** PAGE EXCERPT follows **

Confidence Score: 3/5

• generally safe but contains shape handling bug that could cause runtime issues
• C++ bug fix is correct and necessary. Python additions follow existing patterns but have a shape inconsistency issue where NVFP4InferenceLinear.forward flattens input without restoring original shape, inconsistent with docstring and grouped version implementation. This could cause downstream shape mismatches.
• pay close attention to benchmarks/python/layers_for_inference_benchmark.py - the NVFP4InferenceLinear.forward method needs shape restoration logic

Important Files Changed

Filename	Overview
csrc/runtime/allocations.cpp	fixes bug where .view() was called on non-divisible splits during allocation inference by adding divisibility check
benchmarks/python/layers_for_inference_benchmark.py	adds NVFP4InferenceLinear and NVFP4InferenceSwiGLU for non-grouped quantized matmul operations; fake implementation has shape mismatch with forward method's flattening behavior
benchmarks/python/benchmark_inference.py	registers nvfp4 scaled_mm custom op, adds translator for Thunder, and quantizes gate projection and SwiGLU modules in Llama4MoE

Sequence Diagram

sequenceDiagram
    participant Benchmark as benchmark_inference.py
    participant Quantize as _quantize_llama4()
    participant Linear as NVFP4InferenceLinear
    participant Op as nvfuser_f16a_nvfp4weight_scaled_mm
    participant Thunder as Thunder/nvFuser
    participant Alloc as allocations.cpp
    
    Note over Benchmark: Register custom ops
    Benchmark->>Thunder: _register_nvfp4_ops()
    Thunder->>Thunder: register nvfp4_scaled_mm_symbol
    Thunder->>Thunder: register nvfp4_scaled_mm_translator
    
    Note over Benchmark: Model preparation
    Benchmark->>Quantize: _quantize_llama4(model)
    Quantize->>Quantize: replace GroupedSwiGLU with NVFP4InferenceGroupedSwiGLU
    Quantize->>Quantize: replace SwiGLU with NVFP4InferenceSwiGLU
    Quantize->>Quantize: find Llama4MoE modules
    Quantize->>Linear: gate = NVFP4InferenceLinear.from_linear()
    Linear->>Linear: quantize_linear_weight_to_nvfp4()
    Linear-->>Quantize: NVFP4InferenceLinear instance
    
    Note over Benchmark: Forward pass
    Benchmark->>Linear: forward(hidden_states)
    Linear->>Linear: flatten: view(-1, in_features)
    Linear->>Op: f16a_nvfp4weight_scaled_mm(activation, fp4_weight, ...)
    Op->>Op: dequantize_to_dtype()
    Op->>Op: torch.nn.functional.linear()
    Op-->>Linear: output (2D, bfloat16)
    Linear-->>Benchmark: output (shape not restored)
    
    Note over Thunder: nvFuser translation
    Thunder->>Thunder: nvfp4_scaled_mm_translator()
    Thunder->>Thunder: nv_block_quantize(activation)
    Thunder->>Thunder: scaled_mm(quantized_activation, fp4_weight, ...)

** End of PAGE EXCERPT **

**WORK INSTRUCTIONS**
According to the page excerpt on the NVFP4 inference changes, which file needs close attention because its NVFP4InferenceLinear.forward method lacks shape restoration logic?

** DATA SUPPLIED follows **

First-principles data

formula  space group  system  functional  remark  result  lab value
CaCdSn₂  P4/mmm  under biaxial strain of +2.4% in the (001) plane, other dimensions fixed  PET-OMat-S (machine-learned potential)  -  lowest ω_opt(Γ) (< 0 if imaginary) 30.21 cm-1  -
C54 TiSi2  Fddd  at 12 GPa  PBEsol  -  atomic volume 12.9 Å^3/atom  TiSi2 (Fddd) at ambient pressure: volume = 14.14 Å³/atom (diffraction)
BiGa  Fm-3m  -  PBE  -  atomic volume 27.0 Å^3/atom  -
K4HgP2  R-3m  -  PBEsol  doubtful  average electronic part of the relative permittivity 4.972; mean long-wavelength refractive index 2.230  -
diamond (C)  -  -3% uniaxial strain parallel to [001]  LDA  without LO-TO splitting  ω_max(Γ) 1367 cm-1  unstrained C (diamond, Fd-3m): highest zone-centre phonon = 1332 cm⁻¹ (single crystal, Raman)
Cs4WTeO6  P3  +6.75% shear strain between [1-100] and [11-20]  LDA  doubtful  directional harmonic mean hole mass ⟨1/mh*⟩⁻¹ 1.250 m0  -
Rb₂AuInI₆  P4/mmm  -  PET-OMat-S (machine-learned potential)  -  G_VRH 7.55 GPa; isotropic Young's modulus in the Voigt–Reuss–Hill (VRH) scheme 20.03 GPa; elastic modulus C11 36.92 GPa; elastic modulus C12 11.77 GPa; elastic modulus C13 12.34 GPa; elastic modulus C33 28.27 GPa  -
Janus PtSSe  P3m1  +0.8% isotropic strain within the (0001) plane  PBE+D3(BJ)  -  atomic volume 18.4 Å^3/atom  -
Calculated properties

| crystal | space group | functional | energy relative to the ordered I-4 structure [meV/atom] |
|---|---|---|---|
| ordered In0.5Ga0.25Al0.25N | I-42m | SevenNet-0 (machine-learned potential) | 30.77 |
* GeP4SnZn2 (I-4): HSE06 hybrid DFT formation energy -0.26 eV atom⁻¹
* AgIr2 (I4/mmm): HSE06 hybrid DFT formation energy 0.29 eV atom⁻¹
* MnP-type nickel monosilicide (Pnma): GGA-PBEsol formation energy -0.59 eV atom⁻¹; vs experiment: formation enthalpy -86.3 kJ/mol
* GeSSc2 (R-3m): rev-vdW-DF2 formation energy -1.46 eV atom⁻¹
* BrMg2N (R-3m): PET-OMat-S+D3(BJ) (machine-learned potential) formation energy -1.19 eV atom⁻¹
* LuInTa2O8 (Cm): r2SCAN+D3(BJ)-ATM (remark: doubtful: it includes the strain energy of another functional's geometry) formation energy -3.02 eV atom⁻¹
* MgS2Zn (I-42d): PET-OMAD-S (machine-learned potential) formation energy -1.12 eV atom⁻¹
* CsFr3H4Pt2 (Amm2): PBEsol+SOC (remark: doubtful: it includes the strain energy of another functional's geometry) formation energy -0.23 eV atom⁻¹
* GeHfPt (P-62m): PET-MAD-S 1.6 (machine-learned potential) formation energy -0.91 eV atom⁻¹
* MnSnSr (P4/nmm): r2SCAN+rVV10 formation energy -0.58 eV atom⁻¹
* CuSr (R-3m): r2SCAN meta-GGA formation energy -0.08 eV atom⁻¹
* ScCoIr2B2 (Cccm): HSE06 hybrid DFT formation energy -0.64 eV atom⁻¹
* CaCrF6 (R-3m): r2SCAN meta-GGA formation energy -3.26 eV atom⁻¹
* Nb3Pt2Ti3 (Pmm2): SOGGA formation energy -0.59 eV atom⁻¹
* LiFe2SiP (I4mm): r2SCAN+rVV10 formation energy -0.25 eV atom⁻¹
* Hg2S3SeZn2 (P3m1): GGA-PBEsol formation energy -0.46 eV atom⁻¹
* Al2Bi3In2P (R3m): HSE06 hybrid DFT (remark: doubtful: it includes the strain energy of another functional's geometry) formation energy -0.07 eV atom⁻¹
* BGaP2 (Cm): GAM formation energy -0.05 eV atom⁻¹
* TiZn4Zr (Pmmm): HSE06 hybrid DFT formation energy -0.21 eV atom⁻¹
* AgAuCu2Sn2 (I4mm): PET-OMat-S (machine-learned potential) formation energy -0.04 eV atom⁻¹
* LaIrPt (Imma): MS-PBEl formation energy -0.89 eV atom⁻¹
* CaMgSe2 (R-3m): RPA@r2SCAN formation energy -1.89 eV atom⁻¹
* HgMg2S2Se (R3m): DFT-LDA formation energy -0.98 eV atom⁻¹
* HfV2C3 (P-3m1): r2SCAN meta-GGA formation energy -0.69 eV atom⁻¹
* NbS7SeSn3 (P3m1): HSE06 hybrid DFT (remark: doubtful: it includes the strain energy of another functional's geometry) formation energy -0.55 eV atom⁻¹
* brannerite-type manganese(II) metavanadate: r2SCAN+rVV10 formation energy -2.51 eV atom⁻¹; vs experiment: formation enthalpy -477.9 kcal/mol (powder, 298.15 K, from the elements, solution calorimetry)
* MgCdSi2As4 (I-4): r2SCAN meta-GGA formation energy -0.32 eV atom⁻¹
* Ag4Cu4Ge (I4/mmm): optB88-vdW (remark: doubtful: it includes the strain energy of another functional's geometry) formation energy 0.12 eV atom⁻¹
* Zr3S2Se2Te2 (P3m1): rVV10 formation energy -1.28 eV atom⁻¹
* MgCuO2 (Cmme): r2SCAN+rVV10 formation energy -1.86 eV atom⁻¹
* AsO6SbSr (P312): r2SCAN meta-GGA formation energy -1.99 eV atom⁻¹
* CHf2Si (P6_3/mmc): RPA@r2SCAN formation energy -0.80 eV atom⁻¹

VSbO5 (space group Amm2) | LDA (remark: doubtful) | electron effective mass: 0.37 m0
cassiterite (O2Sn), uniaxial strain ε = +0.75% along [001] | CHGNet 0.3.0+D3(BJ) (machine-learned potential) | strain-induced change in total energy: 0.454 meV/atom | uniaxial stress (tension positive): 1.579 GPa
Hg2SeTe (space group No. 156) | PBE (remark: without LO-TO splitting) | maximum zone-center phonon frequency (no LO-TO splitting): 147 cm-1
AlAs2B (space group No. 187) | PBE0 | calculated energy gap: 0.00 eV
Simulation summary

Al₃Ga₂InAs₄Sb₂ [Cm], [100] axis strained uniaxially by -1.5% by PBEsol+D3(BJ) (remark: doubtful: the gap is so narrow that the bands may be crossed or inverted) → calculated VBM–CBM gap 0.12 eV
Ga₄Te₃Se [P3m1], shear strain of +2.25% between the [0001] and [112̄0] directions by HSE06+D3 → calculated VBM–CBM gap 1.10 eV
InGeS₃ [C2/m], under biaxial strain of -3% in the (001) plane by LDA → calculated VBM–CBM gap 1.06 eV
HgZn4Te4S [I-4] by WC → calculated VBM–CBM gap 0.68 eV
AlGaIn₃As₂Sb₃ [Cm] by HSE06 → calculated VBM–CBM gap 0.57 eV
CrVB [Ima2] by LDA → calculated VBM–CBM gap 0.00 eV
Al₂GaN₃ [Immm], [010] axis strained uniaxially by -2.4% by MN12-SX → calculated VBM–CBM gap 4.55 eV; vs measured: Al2GaN3 (alloy, P63mc): band gap = 4.87 eV (film, optical transmittance and reflectance)
AuCuBa₂ [R3m] by LDA → calculated VBM–CBM gap 0.00 eV
InAl₂Ag₃Zr₆ [Cmmm] by r2SCAN+rVV10 → calculated VBM–CBM gap 0.00 eV
SeIBr [P1] by HSE06+D3(BJ) → calculated VBM–CBM gap 1.62 eV
SnGe₃C₆ [I4̄m2] by HSE06 (remark: doubtful) → calculated VBM–CBM gap 0.40 eV
ZnCu₂SiSe₂Te₂ [Fmm2], [001] axis strained uniaxially by -2% by mTASK → calculated VBM–CBM gap 0.89 eV
ZnHgCd₂Te₄ [Pm] by r2SCAN → calculated VBM–CBM gap 0.76 eV
AuO2F6 [P-1] by rev-vdW-DF2 → calculated VBM–CBM gap 0.41 eV
InHf₂C MAX phase by MS0 → calculated VBM–CBM gap 0.00 eV; vs measured: band gap = 0 eV (211 MAX phase, a metal, no gap)
Zn2HgSe2Te [Cm] by HSE06 → calculated VBM–CBM gap 0.27 eV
First-principles data

C40 tantalum disilicide [P6_422] by r2SCAN -> density 9.11 g cm⁻³, formation energy ΔEcp relative to the most competing phases -104 meV per atom, E_coh per atom 6.22 eV atom⁻¹, DOS at EF 0.31 per eV per atom [lab value: density = 9.14 g/cm³ (hexagonal, theoretical density)]
R-3 La4Ti3O12(10-14) on Pnma Cs2S(100) by r²SCAN+rVV10 -> work of separation 0.940 J m⁻², minimum distance across the interface d_min 2.74 angstrom, dipole potential step across the interface 2.11 eV
orthorhombic YScO3(001)/trigonal Si3N4(10-10) interface by r²SCAN+rVV10 with HSE06 band edges -> ΔEv (YScO3 relative to Si3N4) -1.88 eV, ΔEc (YScO3 relative to Si3N4) -1.72 eV
Re(0001) on MgF2(100) (rutile structure) by r²SCAN+rVV10 (remark: this method failed a lab check: a work of adhesion's change between two substrates) -> work of separation 0.480 J m⁻², adhesion energy Wad (capped at twice the metal's surface energy) 0.481 J m⁻², Young's contact angle 148 degrees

Calculated properties

## Si₃Ge₅ (space group Pmm2, No. 25)
PBEsol results
heat of formation: 0.01 eV per atom

## rubidium silver telluride (RbAgTe) (space group P-6m2, No. 187)
vdW-DF3-opt2 results
remark: doubtful: the gap is so narrow that the bands may be inverted
direction-averaged hole mass m_h (harmonic mean): 0.230 mₑ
Computed values

the RPA on formation and cohesion (on PBEsol's orbitals) predicts that cubic Rb₂LiYF₆ [Fm3̄m, no. 225] has a formation energy by the RPA of -3.52 eV per atom and a cohesive energy by the RPA of 4.58 eV per atom.
r2SCAN predicts that NaCa7 [Fm-3m] has a net magnetic moment of 0.00 μB/atom.
r2SCAN gives Ba4Cu3ReO12 [P3m1] a formation energy of -1.94 eV/atom.
r²SCAN+rVV10 gives breithauptite (NiSb) a computed band gap of 0.00 eV.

** End of DATA SUPPLIED **

**EXERCISE OUTPUT**
benchmarks/python/layers_for_inference_benchmark.py